Stand in their shoes: Offer low-cost solutions easy to maintain through tenant turnover

  • Propose inexpensive, low-maintenance, tidy-looking projects such as re-directing water flow, changing maintenance habits, or installing rain barrels or simple gardens
  • Seek out funding – local watershed management organizations often provide grant funding for stormwater management projects.

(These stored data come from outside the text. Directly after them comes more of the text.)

Simulation summary

AlInNb₄C₂ (space group #187) by r2SCAN -> average Bader volume of Nb 14.5 Å^3, average Bader volume of In 22.5 Å^3, average Bader volume of Al 18.5 Å^3, average Bader volume of C 11.2 Å^3
Co₂BaGe₂ (space group #70) by r2SCAN -> number of electrons in occupied 4p states per Ge atom 3.3, Ge 4p-band center vs. E_F (occupied states) -2.95 eV
Mn₂CaI₆ (space group #162) by r2SCAN+U+rVV10 -> mean Mn spin moment together with the spin it induces in its surroundings 5 Bohr magnetons
MgCuAcSe₃ (space group #11) by r2SCAN -> atomic volume 24.1 Å3/atom
GaRbH₂AsO₄F₃ (space group #15) by r2SCAN -> number of electrons in occupied 2p states per O atom 5.0, occupied O 2p band centre relative to the VBM -2.05 eV, number of electrons in occupied 2p states per F atom 5.6, occupied F 2p band centre relative to the VBM -2.03 eV
PdMg₃Ca (space group #62) by r2SCAN -> reflectance at 450 nm 71 %, reflectance at 550 nm 82 %, reflectance at 633 nm 85 %, reflectance at 650 nm 85 %
In₆YCa₅ (space group #71) by r2SCAN -> atomic volume 27.9 Å3/atom
Ga₃Ni₂Ba₂ (space group #12) by r2SCAN -> number of electrons in occupied 4p states per Ga atom 2.6, Ga 4p-band center vs. E_F (occupied states) -2.75 eV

DFT results

[r2SCAN meta-GGA] cubic Mo₃FePtN in P2₁3, No. 198: sizes of spin moments (with spin-orbit coupling, Fe) = 2.93 μB, net spin moment (with spin-orbit coupling) = 2.60 μB per formula unit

More information can be found on our partner organizations' websites or by contacting us.
  • Create a maintenance plan or suggest making maintenance a part of rental

Communicate using shared values:

  • Prevention of building maintenance issues/unnecessary expenses
    • Rain barrels and directing water flow to gardens reduce need for city water, saving on water bill
    • Rain gardens and directing water flow prevents basement flooding and ice
    • Using less household chemicals and mowing less reduces maintenance costs
  • Marketability of your building
    • Market stormwater management as an amenity, part of a green building
    • Attract “caretaker-minded” tenants who stay longer and care for building
  • Community participation, water quality
    • Recreation, drinking water, future generations

Seek out other ways to help at the community level 

  • Clean the streets: clear out stormwater drains of leaves and trash and consider adopting your local drain
  • Educate and reach out: chat with your neighbors, provide them with information
  • Help others manage stormwater on their property: volunteer with your neighborhood association or join the Minnesota Water Steward Program
  • Advocate for stormwater management at city or county level and/or in public spaces

● Voice your opinion to communicate renter demand – change the paradigm!